Rivergold students work on school beautification project

HOLLY FOWLER - 7TH GRADE TEACHER
Rivergold students hard at work
Rivergold students hard at work on their landscaping project through a Landscape Design class.

Some electives are fun, some teach life skills, some produce a beautiful end product, and some challenge the minds and bodies of young students. Landscape Design, an elective begun in the second quarter that has extended to third quarter, has been all of those things to a hardworking group of Rivergold sixth, seventh, and eighth graders.
Over the last two years, Rivergold has added over 140 new students to its campus. With that growth has come the necessity to move upper graders to the relatively barren lower playfield for recess. The fall was long and hot, with no shade on the lower field and no place for these older students to sit and relax. Then an idea was conceived: A class whose focus would be planning and implementing the improvement of Rivergold’s playfield field.

During Landscape Design I, students walked the area to get a feel for possible improvement that could be made. After studying garden books for plants that are both drought tolerant and deer resistant, perusing school supply catalogs for outdoor furniture, and deciding on the size and type of shade structure, the students measured and drew up scale plans of the areas to be developed. These plans included ideas for trees, flowers and bushes, new picnic tables, benches, stairs to connect the field to the classroom, a shade structure, two raised planting beds, and a stream bed to correct some drainage problems. The plan was then presented to the School Site Council, and a budget was approved for the improvement of the lower field.

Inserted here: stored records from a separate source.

Task: estimate the B3LYP-D4/C-PCM result for aqueous-phase Si(SiH$_3$)(NH$_2$)(OH)-H (before any attack on the bond shown by the dash).
Answer: Si–H(leaving group) distance 1.481 Å

Q: What does ωB97X-D3(BJ) give for gaseous SiHI2⁻ (singlet, anion of: diiodosilyl radical)?
A: The Si–H distance is 1.520 Å, the distance from the silicon centre to a ligand iodine atom is 2.586 Å, the H–Si–I angle is 92 degrees and the I-Si-I bond angle is 99 degrees.

Task: estimate the ωB97X-D3(BJ) result for the oxidative addition Ir(acac)(cod)(g) + SiH$_4$(g) → IrH(SiH$_3$)(acac)(cod)(g) (acac: acetylacetonate, cod: 1,5-cyclooctadiene).
Answer: separation in the product of the silicon and hydrogen atoms whose bond was cleaved 2.65 Å, Mayer bond order of the broken Si-H bond in the product 0.07, product Ir-Si bond length (bond formed by the reaction) 2.35 Å, Ir-Si Mayer BO (bond formed, product) 0.93, product Ir-H bond length (bond formed by the reaction) 1.57 Å and Ir-H Mayer BO (bond formed, product) 0.85

Task: estimate the B3LYP-D4/C-PCM result for the intermediate in the aqueous cleavage of the Si-H bond of Si(OH)2F-H by HF (3 further explicit waters, etchant at 1 mol/L, associative path; at this point: adduct).
Answer: Si–H(leaving group) distance 1.476 Å

Q: What does ωB97X-D3(BJ) give for Co(CO)$_3$ + SiH$_4$ → CoH(SiH$_3$)(CO)$_3$ (gas phase, oxidative addition) (remark: the bond is only partly broken in the product)?
A: The separation in the product of the silicon and hydrogen atoms whose bond was cleaved is 1.69 Å, the Mayer bond order of the broken Si-H bond in the product is 0.53, the product Co-Si bond length (bond formed by the reaction) is 2.37 Å, the Co-Si Mayer BO (bond formed, product) is 0.58, the product Co-H bond length (bond formed by the reaction) is 1.57 Å and the Co-H Mayer BO (bond formed, product) is 0.43.

Task: estimate the ωB97X-D3(BJ) result for gaseous SiHCl2Br (name: bromodichlorosilane).
Answer: Si–H distance 1.466 Å, distance from the silicon centre to a ligand chlorine atom 2.028 Å, Si–Br distance 2.187 Å, Br–Si–Cl angle 109 degrees, Br–Si–H angle 110 degrees and Cl-Si-Cl bond angle 109 degrees

Task: estimate the ωB97X-D3(BJ) result for gaseous SiH3(OSiMe3)⁺ (doublet, cation of: (trimethylsiloxy)silane).
Answer: distance from the silicon centre to a ligand hydrogen atom 1.479 Å, distance from the silicon centre to a ligand oxygen atom 1.680 Å, H-Si-H angle (at the central atom) 112 degrees, smallest H-Si-O angle (at the central atom) 106 degrees and largest H-Si-O angle (at the central atom) 107 degrees

Task: estimate the ωB97X-D3(BJ) result for gaseous SiH2(NSi2H6) (name: (disilylamido)dihydridosilicon).
Answer: distance from the silicon centre to a ligand hydrogen atom 1.493 Å, distance from the silicon centre to a ligand nitrogen atom 1.735 Å, H-Si-H angle (at the central atom) 110 degrees, smallest H-Si-N angle (at the central atom) 107 degrees and largest H-Si-N angle (at the central atom) 110 degrees

Q: What does ωB97X-D3(BJ) give for the saddle point for the gas-phase GeH$_4$ + SiH$_2$Cl$_2$ → GeH$_3$Cl + SiH$_3$Cl ligand-exchange reaction (singlet path)?
A: The r(Si–H) for the bond being formed is 1.56 Å and the Si–H Mayer bond order (forming bond) is 0.56.

Task: estimate the B3LYP-D4/C-PCM result for the first transition state in the aqueous cleavage of the Si-H bond of Si(OSiH3)3-H (a cluster model of silicon's native oxide) by NH3 (3 further explicit waters, etchant at 1 mol/L, associative path; at this point: Si-N forms and Si-O forms).
Answer: Si–H(leaving group) distance 1.471 Å and absolute value of the imaginary frequency 117 cm^-1

Q: What does B3LYP-D4/C-PCM give for the second transition state in the aqueous cleavage of the Si-H bond of SiH(SiH3)2-H (a cluster model of silicon) by HF2⁻ (2 further explicit waters, etchant at 1 mol/L, associative path; at this point: Si-H breaks and H transfer)?
A: The Si–H(leaving group) distance is 1.873 Å and the absolute value of the imaginary frequency is 372 cm^-1.

Q: What does ωB97X-D3(BJ) give for gaseous SiH2(thf)⁺ (doublet, cation of: dihydrido(tetrahydrofuran)silicon)?
A: The distance from the silicon centre to a ligand hydrogen atom is 1.481 Å, the Si–O distance is 1.763 Å, the H-Si-H bond angle is 116 degrees and the H–Si–O angle is 102 degrees.

Q: What does ωB97X-D3(BJ) give for gaseous SiH3(OAc) (name: (acetato)silane)?
A: The distance from the silicon centre to a ligand hydrogen atom is 1.478 Å, the shortest center-to-ligand Si-O distance is 1.696 Å, the longest Si–O distance from the central atom to a ligand is 2.773 Å, the θ$_{min}$(H–Si–H) is 110 degrees, the largest H–Si–H bond angle is 112 degrees and the smallest angle subtended at silicon by its hydrogen and oxygen neighbours is 82 degrees.

Task: estimate the B3LYP-D4/C-PCM result for the intermediate in the aqueous cleavage of the Si-H bond of Si(GeH3)(SiH3)2-H (a cluster model of SiGe) by HF (3 further explicit waters, etchant at 1 mol/L, associative path; at this point: adduct).
Answer: Si–H(leaving group) distance 1.488 Å, d(Si–F) of the new bond 1.852 Å and angle subtended at the central atom by the added group and the leaving group 88 degrees

Q: What does ωB97X-D3(BJ) give for gaseous SiH(NsBu2)⁻ (doublet, anion of: (di-sec-butylamido)hydridosilicon) (remark: more diffuse functions might bind the anion more)?
A: The distance from the silicon centre to a ligand hydrogen atom is 1.544 Å, the Si–N distance is 1.812 Å and the H–Si–N angle is 96 degrees.

Q: What does B3LYP-D4/C-PCM give for the intermediate in the aqueous oxidation of the Si-H bond of SiH2(GeH3)-H (a cluster model of SiGe) by H2O2 (3 further explicit waters, etchant at 1 mol/L, multistep oxidation; at this point: adduct)?
A: The Si–H(leaving group) distance is 1.546 Å, the d(Si–O) of the new bond is 2.032 Å and the angle subtended at the central atom by the added group and the leaving group is 176 degrees.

Many of the same students came back to implement these plans during third quarter’s Landscape Design II. What a wonderful, hard-working group of children they have turned out to be! They began by pulling weeds, raking and seeding with wildflowers two large hillsides. By the end of the quarter, they will have put in 24 railroad tie steps, constructed two raised planters, created a 75 foot long drainage stream of river rock, and planted seven new trees, 25 bushes and 300 daffodil bulbs.

Throughout this project, the students have learned some principles of landscape design, how to work cooperatively, and most importantly, that hard work is fun and satisfying especially when it produces a beautiful end product. These students are so proud of the area they are creating for future generations of Rivergold students!